- The problem: According to the article on autonomous testing below, which tool was developed to interact with APIs? Please answer in a few words.

UPDATE – It’s here! Explore Applitools Autonomous, the first AI-powered QA platform that replicates the intelligence and accuracy of the best QA practitioners, at unprecedented scale.
February 7, 2024
Autonomous testing – where automated tools figure out what to test for us – is going to be the next great wave in software quality. In this article, we’ll dive deeply into what autonomous testing is, how it will work, and what our workflow as a tester will look like with autonomous tools. Although we don’t have truly autonomous testing tools available yet, like self-driving cars, they’re coming soon. Let’s get ready for them!
What is autonomous testing?
So, what exactly is autonomous testing? It’s the next evolutionary step in efficiency.
A brief step back in time
Let’s take a step back in time. Historically, all testing was done manually. Humans needed to poke and prod software products themselves to check if they worked properly. Teams of testers would fill repositories with test case procedures and then grind through them en masse during release cycles. Testing moved at the speed of humans: it got done when it got done.
Then, as an industry, we began to automate our tests. Many of the tests we ran were rote and repetitive, so we decided to make machines run them for us. We scripted our tests in languages like Java, JavaScript, and Python. We developed a plethora of tools to interact with products, like Selenium for web browsers and Postman for APIs. Eventually, we executed tests as part of Continuous Integration systems so that we could get fast feedback perpetually.

- Data extract:
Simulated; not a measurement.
{"formula": "LaCr2C2", "space_group": "I4/mmm", "property": "magnetic ordering temperature, exchange couplings and magnons", "method": {"name": "r²SCAN linear response, with a classical Monte Carlo", "program": "The DFT code and UppASD 6.0.2"}, "notes": ["The spins are turned slightly, with all the electrons free to relax, and the energy is mapped on E = −Σ J e·e over pairs of unit vectors, so a positive J favours parallel spins.", "The response is on a k-mesh of 1,728 points, with 62 empty bands and a smearing of 0.1 eV.", "The Curie–Weiss temperature is much rougher than an ordering temperature, and can have the wrong sign where couplings compete.", "A coupling's neighbours are the number of such pairs that an atom of its first site has, on average.", "The remaining notes are on the crystal's structure and ground state.", "r²SCAN puts the magnetic metals Cr, Fe and Co too low in energy beside many of their compounds, so one that has been made can seem unstable, most of all where that element is among its competing phases.", "r²SCAN can give a metal moments that are too large, or that the real one lacks, and can choose the wrong order."], "caution": "Some of these results are doubtful; see the notes after them.", "values": {"neel_temperature_K": 768, "mean_field_temperature_K": 1030, "curie_weiss_temperature_K": -101, "model_keeps_the_order": true, "magnon_bandwidth_meV": 608, "fastest_magnon_speed_km_per_s": 120, "slowest_magnon_speed_km_per_s": 77, "mean_spins_with_what_they_induce_μB": {"Cr": 1.17}, "chief_couplings": [{"pair": "Cr–Cr", "distance_Å": 2.43, "neighbours": 4, "spins": "opposed", "J_meV": -32.5}, {"pair": "Cr–Cr", "distance_Å": 3.43, "neighbours": 4, "spins": "parallel", "J_meV": 22.0}, {"pair": "Cr–Cr", "distance_Å": 4.86, "neighbours": 4, "spins": "parallel", "J_meV": 4.6}, {"pair": "Cr–Cr", "distance_Å": 5.43, "neighbours": 8, "spins": "opposed", "J_meV": -2.6}, {"pair": "Cr–Cr", "distance_Å": 5.59, "neighbours": 2, "spins": "opposed", "J_meV": -2.6}, {"pair": "Cr–Cr", "distance_Å": 7.29, "neighbours": 4, "spins": "opposed", "J_meV": 2.8}, {"pair": "Cr–Cr", "distance_Å": 7.41, "neighbours": 8, "spins": "opposed", "J_meV": -0.9}, {"pair": "Cr–Cr", "distance_Å": 7.68, "neighbours": 8, "spins": "parallel", "J_meV": 1.6}]}, "structure": {"cell": {"a": 3.435, "c": 11.188}, "sites": [["La", "2a", 0, 0, 0], ["Cr", "4d", 0, 0.5, 0.25], ["C", "4e", 0, 0, 0.3475]], "relaxed_in": "r²SCAN", "starting_structure": "a calculated one from the Alexandria database"}, "ground_state": {"method": "r²SCAN", "program": "dft", "energy_above_hull_meV_per_atom": 88, "magnetic_order": "antiferromagnetic"}, "notes_on_the_results": {"notes": ["With all its spins parallel, the crystal lies 66 meV per spin above this order in r²SCAN, which is far less than in the model. So its spins don't follow the model, and none of these values can be relied on.", "In this calculation it is a metal.", "All of one atom's couplings add up to: Cr +266 meV. In such a sum each counts as positive where it favours this order. The model fades them out between 7 and 14 Å, and each sum is of the faded ones, though the chief couplings are given whole. In the model, parallel spins lie 146 meV per spin above this order, with the structure held.", "In the model this order is stable against every small turn, so no spiral, canting or other order lies lower.", "Moments this small change their size as they turn, which the model leaves out, so the temperatures may be wrong by a factor of two or more.", "The magnons are from linear spin-wave theory without anisotropy. The higher magnons would be broadened by the electrons' spin flips. The model holds these small moments at a fixed size, so its magnons may be far off."]}, "run_times": {"this_property": ["r²SCAN single point (5 atoms, 243 k-points, spin-polarised, light settings): 7 s on 4 vCPUs (Intel Xeon).", "r²SCAN single point with exchange couplings (5 atoms, 1,728 k-points, spin-polarised): 8.9 min on 16 vCPUs (Intel Xeon).", "UppASD, classical Heisenberg Monte Carlo temperature scan with the model's ground state and spin waves (2 spins and 352 couplings per cell, supercells of some thousands of spins): 27 s on 16 vCPUs (AMD EPYC).", "Together these used 2.5 vCPU-hours."]}}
37.46], [-5.55, 9.19, 37.34], [-6.36, 6.63, 37.08], [-5.02, 9.31, 34.67], [-5.92, 6.84, 34.46], [-0.88, 9.35, 34.06], [-5.41, 6.94, 31.54], [-6.3, 4.61, 31.69], [-3.58, 9.85, 30.96], [-3.88, 13.32, 41.02], [-4.18, 11.07, 39.92], [-7.74, 12.77, 40.07], [-4.41, 11.64, 37.46], [-7.23, 12.55, 37.34], [-8.04, 9.99, 37.08], [-6.79, 12.66, 34.56], [-7.61, 10.14, 34.34], [-2.59, 12.58, 34.12], [-7.14, 10.32, 31.71], [-7.9, 7.91, 31.44], [-4.39, 12.71, 30.72]], "relaxed_positions_A": [[-6.3, 10.68, 7.16], [-8.41, 8.29, 6.98], [-8.41, 8.5, 9.82], [-6.3, 10.41, 9.94], [-6.31, 10.51, 12.96], [-8.41, 8.41, 12.96], [-8.41, 8.41, 15.93], [-6.31, 10.51, 15.93], [-6.31, 10.51, 18.9], [-8.41, 8.41, 18.9], [-8.41, 8.41, 21.88], [-6.31, 10.51, 21.88], [-6.4, 10.59, 25.15], [-8.43, 8.42, 24.84], [-8.92, 8.45, 29.02], [-6.34, 10.62, 27.93], [-6.3, 14.88, 7.16], [-8.41, 12.49, 6.98], [-8.41, 12.7, 9.82], [-6.3, 14.61, 9.94], [-6.31, 14.71, 12.96], [-8.41, 12.61, 12.96], [-8.41, 12.61, 15.93], [-6.31, 14.71, 15.93], [-6.31, 14.71, 18.9], [-8.41, 12.61, 18.9], [-8.41, 12.61, 21.88], [-6.31, 14.71, 21.88], [-6.31, 14.88, 25.17], [-8.4, 12.63, 24.93], [-8.77, 12.75, 27.97], [-6.28, 14.75, 28.04], [-2.1, 6.47, 7.16], [-4.2, 4.08, 6.98], [-4.21, 4.3, 9.82], [-2.1, 6.2, 9.94], [-2.1, 6.31, 12.96], [-4.2, 4.2, 12.96], [-4.2, 4.2, 15.93], [-2.1, 6.31, 15.93], [-2.1, 6.31, 18.9], [-4.2, 4.2, 18.9], [-4.2, 4.2, 21.88], [-2.1, 6.31, 21.88], [-2.22, 6.37, 24.95], [-4.24, 4.19, 24.85], [-4.49, 4.37, 27.67], [-2.23, 6.2, 27.72], [-2.1, 10.68, 7.16], [-4.2, 8.29, 6.98], [-4.21, 8.5, 9.82], [-2.1, 10.41, 9.94], [-2.1, 10.51, 12.96], [-4.2, 8.41, 12.96], [-4.2, 8.41, 15.93], [-2.1, 10.51, 15.93], [-2.1, 10.51, 18.9], [-4.2, 8.41, 18.9], [-4.2, 8.41, 21.88], [-2.1, 10.51, 21.88], [-2.28, 10.54, 24.94], [-4.23, 8.39, 24.83], [-4.34, 8.82, 28.29], [-2.18, 10.53, 27.72], [-6.3, 6.47, 7.16], [-4.2, 12.49, 6.98], [-4.21, 12.7, 9.82], [-6.3, 6.2, 9.94], [-6.31, 6.31, 12.96], [-4.2, 12.61, 12.96], [-4.2, 12.61, 15.93], [-6.31, 6.31, 15.93], [-6.31, 6.31, 18.9], [-4.2, 12.61, 18.9], [-4.2, 12.61, 21.88], [-6.31, 6.31, 21.88], [-6.46, 6.44, 25.06], [-4.24, 12.59, 24.81], [-4.3, 12.75, 27.83], [-6.36, 6.35, 27.84], [-10.51, 10.68, 7.16], [-8.41, 16.69, 6.98], [-0.0, 0.09, 9.82], [-10.51, 10.41, 9.94], [-10.51, 10.51, 12.96], [0.0, 0.0, 12.96], [0.0, 0.0, 15.93], [-10.51, 10.51, 15.93], [-10.51, 10.51, 18.9], [0.0, 0.0, 18.9], [0.0, 0.0, 21.88], [-10.51, 10.51, 21.88], [-10.54, 10.67, 25.03], [-12.6, 8.41, 24.97], [3.92, 8.49, 27.77], [-10.58, 10.62, 27.8], [2.1, 6.47, 7.16], [0.0, 4.08, 6.98], [-0.0, 4.3, 9.82], [2.1, 6.2, 9.94], [2.1, 6.31, 12.96], [0.0, 4.2, 12.96], [0.0, 4.2, 15.93], [2.1, 6.31, 15.93], [2.1, 6.31, 18.9], [0.0, 4.2, 18.9], [0.0, 4.2, 21.88], [2.1, 6.31, 21.88], [1.96, 6.38, 25.01], [-0.02, 4.2, 24.84], [-0.22, 4.1, 27.99], [1.96, 6.37, 27.84], [-2.1, 2.27, 7.16], [0.0, 8.29, 6.98], [-0.0, 8.5, 9.82], [-2.1, 2.0, 9.94], [-2.1, 2.1, 12.96], [0.0, 8.41, 12.96], [0.0, 8.41, 15.93], [-2.1, 2.1, 15.93], [-2.1, 2.1, 18.9], [0.0, 8.41, 18.9], [0.0, 8.41, 21.88], [-2.1, 2.1, 21.88], [-2.23, 2.19, 25.04], [-0.03, 8.39, 24.82], [-0.39, 8.33, 27.88], [-2.19, 2.06, 27.84], [-9.65, 8.25, 41.07], [-5.75, 14.41, 39.98], [3.31, 7.7, 40.13], [-5.98, 14.98, 37.51], [3.82, 7.49, 37.39], [-9.61, 13.33, 37.14], [-8.27, 16.05, 34.7], [-9.28, 13.57, 34.58], [-8.41, 7.57, 34.0], [-9.13, 13.18, 31.01], [-10.72, 11.29, 31.67], [-10.75, 8.84, 31.08], [1.28, 3.21, 41.07], [-11.63, 9.37, 39.98], [-2.58, 2.66, 40.13], [0.75, 1.53, 37.51], [-2.07, 2.44, 37.39], [1.32, 8.29, 37.14], [-1.57, 2.67, 34.68], [1.82, 8.55, 34.52], [-10.31, 11.08, 34.2], [2.46, 8.79, 31.52], [1.18, 6.28, 31.34], [-0.31, 3.96, 30.97], [-0.4, 6.57, 41.07], [-0.7, 4.32, 39.98], [-4.26, 6.02, 40.13], [-0.93, 4.89, 37.51], [-3.75, 5.81, 37.39], [-4.56, 3.24, 37.14], [-3.28, 5.97, 34.66], [-4.13, 3.48, 34.61], [0.84, 6.11, 33.95], [-4.13, 3.51, 30.88], [0.08, 9.54, 31.73], [-1.15, 7.67, 30.62], [-2.09, 9.93, 41.07], [-2.38, 7.68, 39.98], [-5.94, 9.38, 40.13], [-2.61, 8.25, 37.51], [-5.43, 9.17, 37.39], [-6.24, 6.61, 37.14], [-5.02, 9.35, 34.7], [-5.86, 6.85, 34.48], [-0.82, 9.38, 34.07], [-5.37, 6.93, 31.6], [-6.25, 4.57, 31.72], [-3.76, 9.78, 30.92], [-3.77, 13.3, 41.07], [-4.07, 11.05, 39.98], [-7.62, 12.74, 40.13], [-4.3, 11.62, 37.51], [-7.11, 12.53, 37.39], [-7.92, 9.97, 37.14], [-6.74, 12.69, 34.63], [-7.58, 10.19, 34.37], [-2.54, 12.61, 34.16], [-7.18, 10.4, 31.72], [-7.9, 7.93, 31.43], [-4.33, 12.6, 30.71]], "largest_force_eV_per_A": 0.09}, "notes_on_the_results": {"warnings": ["The Fermi level has reached r²SCAN's own valence band, whose carriers hold it back, so the barriers are less sure. The edges are read just behind the relaxed atoms.", "A negative barrier's size isn't reliable, since the edges were corrected after the charge had settled, and the k-mesh misses the band's extremum. It means that there is little or no barrier, and that the other is about the gap.", "The joined cell has rearranged, moving an atom of Ge in GeTe by 1.3 Å and an atom of Te in SiTe₂ by 1.2 Å, and another search could end elsewhere.", "The crystals have begun to react or mix, and the values include that. These atoms have lost at least half of their shortest bonds to their own crystal, and are bonded to the other: 1 Te of SiTe₂ (from Si to Ge).", "Alone, the slab of SiTe₂ has rearranged, moving an atom of Te by 2.3 Å. Its bare levels are that slab's, and the work is measured against it."]}, "run_times": ["structure search with the learned potential PET-MAD and D3 (188 atoms): 427 s on 16 vCPUs (AMD EPYC).", "r²SCAN+rVV10 potentials and edges of a bulk crystal in our DFT code (2 atoms): 3 s on 16 vCPUs (AMD EPYC).", "HSE06 band edges of a bulk crystal in our DFT code (2 atoms): 5 s on 16 vCPUs (AMD EPYC).", "r²SCAN+rVV10 relaxation of a slab in our DFT code, 3 runs (60 to 188 atoms): 90 to 1,774 s each on 16 vCPUs (AMD EPYC).", "r²SCAN+rVV10 single point of a slab in our DFT code (188 atoms): 387 s on 60 vCPUs (Intel Xeon).", "r²SCAN+rVV10 single point of a slab in our DFT code, 2 runs (60 to 128 atoms): 65 to 195 s each on 16 vCPUs (AMD EPYC)."]}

- Answer box: Postman